His father witnessed the horrific scene.
From a torts perspective, the question is one of a design defect and whether the helicopter should be able to cause such injury. This is a toy that can be purchased by any individual without a license or a permit. That creates the high likelihood of “foreseeable misuse” – misuse of a product that must be considered in its design. The danger here is clearly not only to the user but to people in the area where these toys are used. It is not enough to warning, as appears on many ads for the Trex 700, that “Users must have a certain concept of security to operate the R/C helicopters.
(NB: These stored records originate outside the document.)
Simulation summary

Within r2SCAN+rVV10, CaMn(BO3)2 in R-3 is found to have a volume per atom of 9.9 Å3/atom. Within r2SCAN+rVV10, K8Hg2In5VTe16 in Cmm2 is found to have a volume per atom of 33.4 Å3/atom. Within r2SCAN meta-GGA, Li2 O7 S2 in Pnma, no. 62 is found to have a volume per atom of 11.9 Å3/atom. Within r2SCAN meta-GGA, Co3 V1 in Pm-3m, no. 221 is found to have a volume per atom of 10.8 Å3/atom. Experiment gives Co3 V1 (P6/mmm) a volume of 11.21 Å³/atom (diffraction). Within r2SCAN meta-GGA, P1 Pt14 Te13 in R3, no. 146 is found to have a volume per atom of 23.5 Å3/atom. Within r2SCAN+rVV10, K1 Sc6 Se3 Te6 in P-31m, no. 162 is found to have a volume per atom of 30.4 Å3/atom. Within BEEF-vdW, Re1 V2 in I4/mmm, no. 139 is found to have a volume per atom of 13.8 Å3/atom. Within r2SCAN meta-GGA, O26 Sr23 in P4/mmm, no. 123 is found to have a volume per atom of 16.8 Å3/atom. HfZrO4 in C2/m was studied in r2SCAN meta-GGA, where its volume per atom equals 14.2 Å3/atom. Within r2SCAN meta-GGA, Sc3Mo4N8 in P63/mmc is found to have a volume per atom of 10.7 Å3/atom. Within r2SCAN+U, Bi1 Co1 O4 in I41md, no. 109 is found to have a volume per atom of 11.8 Å3/atom. Within r2SCAN+rVV10, As1 Ge1 Sn1 in R-3m, no. 166 is found to have a volume per atom of 25.8 Å3/atom. CrZr15O6N18 in R3 (no spin) was studied in r2SCAN meta-GGA, where its volume per atom equals 12.9 Å3/atom. Within r2SCAN meta-GGA, O13 Si3 Sr1 Y4 in P21/m, no. 11 is found to have a volume per atom of 12.7 Å3/atom. Cl5 Tl1 Zn2 in Fd-3m, no. 227 was studied in r2SCAN+rVV10, where its volume per atom equals 27.3 Å3/atom. Na8GdGa6Ge5O24(CH4)(BH4) in P2, no. 3 was studied in r2SCAN meta-GGA, where its volume per atom equals 14.7 Å3/atom. Ru1 Si1 Sr1 in P4/nmm, no. 129 was studied in r2SCAN meta-GGA, where its volume per atom equals 25.5 Å3/atom. Ag1 Cl1 Cs1 Rb1 Se1 in Cmc21, no. 36 was studied in optB86b-vdW, where its volume per atom equals 33.9 Å3/atom. Within r2SCAN meta-GGA, Ba2 O6 Te1 Zn1 in Fm-3m, no. 225 is found to have a volume per atom of 13.5 Å3/atom. Within r2SCAN meta-GGA, Ba1 O7 Sr1 Ta2 in Immm, no. 71 is found to have a volume per atom of 14.4 Å3/atom. Experiment gives it a volume of 14.35 Å³/atom (diffraction). Within HSE06 hybrid DFT, Bi1 O4 Sb1 in Pnna, no. 52 is found to have a volume per atom of 13.4 Å3/atom. Experiment gives Bi1 O4 Sb1 (C2/c) a volume of 12.86 Å³/atom (293 K, diffraction). Within r2SCAN meta-GGA, C5 Ga1 Sb1 Ti6 in P3m1, no. 156 is found to have a volume per atom of 12.3 Å3/atom. Within r2SCAN meta-GGA, In31TcO31N in Cm is found to have a volume per atom of 18.2 Å3/atom. B4 Ca1 Mo1 in Pbam, no. 55 was studied in r2SCAN meta-GGA, where its volume per atom equals 10.6 Å3/atom.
α-quartz SiO2 (space group P3221), C on O's site next to N on O's site, charge 0, spin 1/2, about C1 symmetry, nucleus: O with 2 Si at 1.61 to 1.62 Å, 2.75 Å from the atom with the most spin | DD-PBE0 on HSE06 geometries | isotropic hyperfine interaction with the oxygen-17 nucleus -5.74 MHz | ¹⁷O axial hyperfine parameter b with A∥ = a + 2b -3.27 MHz | C<sub>Q</sub>(¹⁷O) -5.12 MHz | N↑ − N↓ in the atom's Voronoi cell 0.018 electrons
low-density amorphous InGaZnO<sub>4</sub> (5.53 g/cm³), In atom (bonded to 5 O; to 6 O without the defect; 2.73 Å from the defect) at an O vacancy holding one H (charge +1; as H on metal; the missing O was bonded to 2 In and 1 Ga; nearest metals Ga at 2.0 Å, In at 2.1 Å, In at 2.7 Å, Ga at 3.0 Å and Zn at 3.3 Å) | r²SCAN (remark: such values missed their lab check, which had only other elements; a learned potential made the glass) | C_Q(¹¹⁵In) 233 MHz | electric field gradient asymmetry parameter 0.53
SiO<sub>2</sub>/Si<sub>0.75</sub>Ge<sub>0.25</sub>(001) strained to Si, O vacancy (charge 0; 0.3 Å into the Si0.75Ge0.25 from the interface; nearest its centre are Si at 1.4 Å, Si at 1.4 Å and O at 2.4 Å) in a stack | PBEsol on HSE06 geometries (remark: atoms' shifts narrowly missed their lab check; one small model of the interface; the alloy is an ordered stand-in) | change in initial-state Ge 2p binding energy caused by the defect at one atom 3.2 Å from its centre 0.06 eV | change in initial-state O 1s binding energy caused by the defect at one atom 3.3 Å from its centre 0.06 eV | change in initial-state Ge 2p binding energy caused by the defect at one atom 3.3 Å from its centre 0.03 eV | change in initial-state Si 2p binding energy caused by the defect at one atom 3.7 Å from its centre -0.05 eV | defect-induced initial-state Si 2p binding-energy shift averaged over 2 atoms 3.9 Å from the defect center -0.03 eV | change in initial-state Si 2p binding energy caused by the defect at one atom 4.0 Å from its centre 0.10 eV
gaseous P(vinyl), name: vinylphosphorus | ωB97M-V without VV10//ωB97X-D3(BJ) (remark: not checked against measurements) | electronic contribution to the mean static polarizability 7.15 Å³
Calculated properties

transition-state theory with Eckart tunneling on PW6B95-D3(BJ)//ωB97X-D3(BJ) predicts that the gas-phase silylation Ru(EtCp)(dmpd) + SiH4 → Ru(SiH3)(dmpd) + EtCpH (EtCpH: 1-ethylcyclopentadiene, dmpd: 2,4-dimethylpentadienyl) (remark: not checked against measurements; in ωB97M-V at 300 °C it's limited by the products' separation, so only an upper bound; part of the path wasn't followed, so the barrier may be higher) has a log10 of the bimolecular rate constant in cm³/(molecule·s) at 100 °C (high-pressure limit) of -43.2, a log10 of the bimolecular rate constant in cm³/(molecule·s) at 200 °C (high-pressure limit) of -35.3, a log10 of the bimolecular rate constant in cm³/(molecule·s) at 300 °C (high-pressure limit) of -30.1 and a log10 of the bimolecular rate constant in cm³/(molecule·s) at 400 °C (high-pressure limit) of -26.5.
transition-state theory with Eckart tunneling on CCSD(T)//ωB97X-D3(BJ) gives H + SiCl(CH3)3 → H2 + SiCl(CH2)(CH3)2 (abstraction, gas phase) (remark: this method's rates of abstraction were about tenfold off measurements) a log10 of the bimolecular rate constant in cm³/(molecule·s) at 100 °C (high-pressure limit) of -15.8, a log10 of the bimolecular rate constant in cm³/(molecule·s) at 200 °C (high-pressure limit) of -14.7, a log10 of the bimolecular rate constant in cm³/(molecule·s) at 300 °C (high-pressure limit) of -14.0 and a log10 of the bimolecular rate constant in cm³/(molecule·s) at 400 °C (high-pressure limit) of -13.4.
transition-state theory with Eckart tunneling on ωB97M-V//ωB97X-D3(BJ) gives the gas-phase oxidative addition Ru(acac)2(CO) + HCl → RuH(acac)2Cl(CO) (acac: acetylacetonate) (remark: this method missed its lab check on rates; may be far slower at low pressure) a log10 of the bimolecular rate constant in cm³/(molecule·s) at 100 °C (high-pressure limit) of -21.6, a log10 of the bimolecular rate constant in cm³/(molecule·s) at 200 °C (high-pressure limit) of -19.9, a log10 of the bimolecular rate constant in cm³/(molecule·s) at 300 °C (high-pressure limit) of -18.7 and a log10 of the bimolecular rate constant in cm³/(molecule·s) at 400 °C (high-pressure limit) of -17.9.
transition-state theory with Eckart tunneling on PBE0-D3(BJ)//ωB97X-D3(BJ) gives the gas-phase abstraction Ru(dmbd)(CO)3 + OH → Ru(CH3C(CH2)C(CH2)CH2)(CO)3 + H2O (dmbd: 2,3-dimethylbutadiene) (remark: not checked against measurements) a log10 of the bimolecular rate constant in cm³/(molecule·s) at 100 °C (high-pressure limit) of -11.0, a log10 of the bimolecular rate constant in cm³/(molecule·s) at 200 °C (high-pressure limit) of -11.4, a log10 of the bimolecular rate constant in cm³/(molecule·s) at 300 °C (high-pressure limit) of -11.6 and a log10 of the bimolecular rate constant in cm³/(molecule·s) at 400 °C (high-pressure limit) of -11.8.
transition-state theory with Eckart tunneling on PW6B95-D3(BJ)//ωB97X-D3(BJ) gives the gas-phase reaction MoF6 + SiH3NHSiH3 → Mo(N(SiH3)2)F5 + HF (second reactant: a molecular model of an imide bridge; surface modeled: silicon nitride) (remark: not checked against measurements) a log10 of the bimolecular rate constant in cm³/(molecule·s) at 100 °C (high-pressure limit) of -27.0, a log10 of the bimolecular rate constant in cm³/(molecule·s) at 200 °C (high-pressure limit) of -24.6, a log10 of the bimolecular rate constant in cm³/(molecule·s) at 300 °C (high-pressure limit) of -22.9 and a log10 of the bimolecular rate constant in cm³/(molecule·s) at 400 °C (high-pressure limit) of -21.7.
transition-state theory with Eckart tunneling on r2SCAN-D4//ωB97X-D3(BJ) (ωB97X-V for some structures) gives the gas-phase reaction MoO2Br2 + SiH(NH2)3 → MoH(O)(OSi(NH2)3)Br2 (second reactant: a molecular model of a hydride on nitride; surface modeled: silicon nitride) (remark: not checked against measurements; another of the model's groups binds in the highest saddle, which may lie too low) a log10 of the bimolecular rate constant in cm³/(molecule·s) at 100 °C (high-pressure limit) of -18.4, a log10 of the bimolecular rate constant in cm³/(molecule·s) at 200 °C (high-pressure limit) of -18.0, a log10 of the bimolecular rate constant in cm³/(molecule·s) at 300 °C (high-pressure limit) of -17.7 and a log10 of the bimolecular rate constant in cm³/(molecule·s) at 400 °C (high-pressure limit) of -17.5.
transition-state theory with Eckart tunneling on ωB97M-V//ωB97X-D3(BJ) gives the gas-phase protolysis TiCpCl3 + HCOOH → Ti(HCOO)CpCl2 + HCl (remark: this method missed its lab check on rates) a log10 of the bimolecular rate constant in cm³/(molecule·s) at 100 °C (high-pressure limit) of -20.1, a log10 of the bimolecular rate constant in cm³/(molecule·s) at 200 °C (high-pressure limit) of -19.2, a log10 of the bimolecular rate constant in cm³/(molecule·s) at 300 °C (high-pressure limit) of -18.6 and a log10 of the bimolecular rate constant in cm³/(molecule·s) at 400 °C (high-pressure limit) of -18.2.
transition-state theory with Eckart tunneling on PBE0-D3(BJ)//ωB97X-D3(BJ) predicts that the bimolecular gas-phase exchange HfF4 + SiH2Cl2 → HfHF3 + SiHCl2F (remark: not checked against measurements) has a log10 of the bimolecular rate constant in cm³/(molecule·s) at 100 °C (high-pressure limit) of -24.6, a log10 of the bimolecular rate constant in cm³/(molecule·s) at 200 °C (high-pressure limit) of -22.5, a log10 of the bimolecular rate constant in cm³/(molecule·s) at 300 °C (high-pressure limit) of -21.2 and a log10 of the bimolecular rate constant in cm³/(molecule·s) at 400 °C (high-pressure limit) of -20.2.
transition-state theory with Eckart tunneling on PBE0-D3(BJ)//ωB97X-D3(BJ) gives the gas-phase reaction HfCpCl3 + Si(OH)(OSiH3)3 → Hf(OSi(OSiH3)3)Cl3 + CpH (second reactant: a molecular model of a lone silanol; surface modeled: silica) (remark: not checked against measurements; another of the model's groups binds in the highest saddle, which may lie too low) a log10 of the bimolecular rate constant in cm³/(molecule·s) at 100 °C (high-pressure limit) of -24.5, a log10 of the bimolecular rate constant in cm³/(molecule·s) at 200 °C (high-pressure limit) of -23.3, a log10 of the bimolecular rate constant in cm³/(molecule·s) at 300 °C (high-pressure limit) of -22.5 and a log10 of the bimolecular rate constant in cm³/(molecule·s) at 400 °C (high-pressure limit) of -21.8.
transition-state theory with Eckart tunneling on PBE0-D3(BJ)//ωB97X-D3(BJ) predicts that gas-phase abstraction from Al(CH3)2Cl by CH3 to form Al(CH3)2 and CH3Cl has a log10 of the bimolecular rate constant in cm³/(molecule·s) at 100 °C (high-pressure limit) of -31.2, a log10 of the bimolecular rate constant in cm³/(molecule·s) at 200 °C (high-pressure limit) of -27.3, a log10 of the bimolecular rate constant in cm³/(molecule·s) at 300 °C (high-pressure limit) of -24.7 and a log10 of the bimolecular rate constant in cm³/(molecule·s) at 400 °C (high-pressure limit) of -22.9.
transition-state theory with Eckart tunneling on PW6B95-D3(BJ)//ωB97X-D3(BJ) gives the gas-phase reaction HCl + cyclo[OSiH2OSiH2OSiH2] → HOSiH2OSiH2OSiH2Cl (second reactant: a molecular model of a siloxane ring of three Si; surface modeled: silica) (remark: not checked against measurements; part of the path wasn't followed, so the barrier may be higher) a log10 of the bimolecular rate constant in cm³/(molecule·s) at 100 °C (high-pressure limit) of -24.3, a log10 of the bimolecular rate constant in cm³/(molecule·s) at 200 °C (high-pressure limit) of -21.8, a log10 of the bimolecular rate constant in cm³/(molecule·s) at 300 °C (high-pressure limit) of -20.2 and a log10 of the bimolecular rate constant in cm³/(molecule·s) at 400 °C (high-pressure limit) of -19.0.
transition-state theory with Eckart tunneling on PW6B95-D3(BJ)//ωB97X-D3(BJ) predicts that the gas-phase reaction CoCp2 + Si(OH)(NH2)3 → Co(OSi(NH2)3)Cp + CpH (second reactant: a molecular model of a silanol on nitride; surface modeled: silicon nitride) (remark: not checked against measurements; another of the model's groups binds in the highest saddle, which may lie too low; needs a change of spin, so may be far slower) has a decadic logarithm of the limiting high-pressure rate constant k∞ in cm³ molecule⁻¹ s⁻¹ at 100 °C on the quartet potential energy surface of -22.8, a decadic logarithm of the limiting high-pressure rate constant k∞ in cm³ molecule⁻¹ s⁻¹ at 200 °C on the quartet potential energy surface of -21.2, a decadic logarithm of the limiting high-pressure rate constant k∞ in cm³ molecule⁻¹ s⁻¹ at 300 °C on the quartet potential energy surface of -20.1 and a decadic logarithm of the limiting high-pressure rate constant k∞ in cm³ molecule⁻¹ s⁻¹ at 400 °C on the quartet potential energy surface of -19.3.
transition-state theory with Eckart tunneling on PW6B95-D3(BJ)//ωB97X-D3(BJ) predicts that the gas-phase reaction RuO4 + Si(NH2)4 → RuO3(NHSi(NH2)3)(OH) (second reactant: a molecular model of an amino group; surface modeled: silicon nitride) (remark: not checked against measurements; spin-contaminated; part of the path wasn't followed, so the barrier may be higher) has a log10 of the bimolecular rate constant in cm³/(molecule·s) at 100 °C (high-pressure limit) of -30.5, a log10 of the bimolecular rate constant in cm³/(molecule·s) at 200 °C (high-pressure limit) of -27.0, a log10 of the bimolecular rate constant in cm³/(molecule·s) at 300 °C (high-pressure limit) of -24.7 and a log10 of the bimolecular rate constant in cm³/(molecule·s) at 400 °C (high-pressure limit) of -23.0.
transition-state theory with Eckart tunneling on r2SCAN-D4//ωB97X-D3(BJ) predicts that the gas-phase protolysis Rh(CH2CHCHCH2)Cp + HCOOH → Rh(CH2CHCHCH2)(HCOO) + CpH (remark: the same calculation in ωB97M-V missed its lab check on rates) has a log10 of the bimolecular rate constant in cm³/(molecule·s) at 100 °C (high-pressure limit) of -27.1, a log10 of the bimolecular rate constant in cm³/(molecule·s) at 200 °C (high-pressure limit) of -24.5, a log10 of the bimolecular rate constant in cm³/(molecule·s) at 300 °C (high-pressure limit) of -22.7 and a log10 of the bimolecular rate constant in cm³/(molecule·s) at 400 °C (high-pressure limit) of -21.5.
transition-state theory with Eckart tunneling on r2SCAN-D4//ωB97X-D3(BJ) predicts that the gas-phase oxidative addition Mo(CO)5 + CH3CH2I → Mo(C2H5)I(CO)5 (remark: the same calculation in ωB97M-V missed its lab check on rates; may be far slower at low pressure; backside and radical paths weren't searched) has a log10 of the bimolecular rate constant in cm³/(molecule·s) at 100 °C (high-pressure limit) of -22.6, a log10 of the bimolecular rate constant in cm³/(molecule·s) at 200 °C (high-pressure limit) of -21.0, a log10 of the bimolecular rate constant in cm³/(molecule·s) at 300 °C (high-pressure limit) of -19.9 and a log10 of the bimolecular rate constant in cm³/(molecule·s) at 400 °C (high-pressure limit) of -19.1.
transition-state theory with Eckart tunneling on ωB97M-V//ωB97X-D3(BJ) predicts that the gas-phase abstraction SiBr4 + CH3 → SiBr3 + CH3Br has a log10 of the bimolecular rate constant in cm³/(molecule·s) at 100 °C (high-pressure limit) of -25.2, a log10 of the bimolecular rate constant in cm³/(molecule·s) at 200 °C (high-pressure limit) of -22.6, a log10 of the bimolecular rate constant in cm³/(molecule·s) at 300 °C (high-pressure limit) of -20.8 and a log10 of the bimolecular rate constant in cm³/(molecule·s) at 400 °C (high-pressure limit) of -19.6.
transition-state theory with Eckart tunneling on CCSD(T)//ωB97X-D3(BJ) gives the formation of RhH3(CO)3 from RhH(CO)3 and H2 by gas-phase oxidative addition (remark: the same calculation in ωB97M-V missed its lab check on rates; a lower saddle may exist; overstated, as the saddle lies below the reactants; may be far slower at low pressure; its basis overbinds saddles with such heavy atoms, so the barrier is probably too low) a log10 of the bimolecular rate constant in cm³/(molecule·s) at 100 °C (high-pressure limit) of -12.7, a log10 of the bimolecular rate constant in cm³/(molecule·s) at 200 °C (high-pressure limit) of -12.6, a log10 of the bimolecular rate constant in cm³/(molecule·s) at 300 °C (high-pressure limit) of -12.5 and a log10 of the bimolecular rate constant in cm³/(molecule·s) at 400 °C (high-pressure limit) of -12.4.
transition-state theory with Eckart tunneling on ωB97M-V//ωB97X-D3(BJ) gives the gas-phase ligand exchange Rh(cod)Cp + AlCl3 → Rh(cod)Cl + AlCpCl2 (cod: 1,5-cyclooctadiene) (remark: not checked against measurements; in ωB97M-V at 300 °C it's limited by the products' separation, so only an upper bound; overstated, as the saddle lies below the reactants) a log10 of the bimolecular rate constant in cm³/(molecule·s) at 100 °C (high-pressure limit) of -26.3, a log10 of the bimolecular rate constant in cm³/(molecule·s) at 200 °C (high-pressure limit) of -22.4, a log10 of the bimolecular rate constant in cm³/(molecule·s) at 300 °C (high-pressure limit) of -19.8 and a log10 of the bimolecular rate constant in cm³/(molecule·s) at 400 °C (high-pressure limit) of -18.0.
transition-state theory with Eckart tunneling on CCSD(T)//ωB97X-D3(BJ) predicts that the gas-phase addition of H2 to WO2Cl2 to form WH(O)(OH)Cl2 (remark: not checked against measurements; may be far slower at low pressure; its basis overbinds saddles with such heavy atoms, so the barrier is probably too low) has a log10 of the bimolecular rate constant in cm³/(molecule·s) at 100 °C (high-pressure limit) of -33.1, a log10 of the bimolecular rate constant in cm³/(molecule·s) at 200 °C (high-pressure limit) of -28.9, a log10 of the bimolecular rate constant in cm³/(molecule·s) at 300 °C (high-pressure limit) of -25.9 and a log10 of the bimolecular rate constant in cm³/(molecule·s) at 400 °C (high-pressure limit) of -23.9.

Be sure to read and comply with related safety notes of instruction manual before flying.” The manual for the company states that it is the sole responsibility of the users to avoid damage or injuries, but that is not the way it is viewed from a product liability perspective.
If one of these helicopter can slash a throat and cut through a skull, the question is whether it can be sold as a toy. Pirozek and others use these toys in parks and open areas with pedestrians. I understand that most are very careful but obviously there will be a certain percentage of those who misuse the product or act recklessly.
Assumption of the risk clearly looms large in such a case. The strongest product case would be to a pedestrian. This was an experienced user who likely knew of the dangers. Yet, the company also knows of the stunts and dangerous manuevers common in the use of these toys as shown on YouTube. What do you think?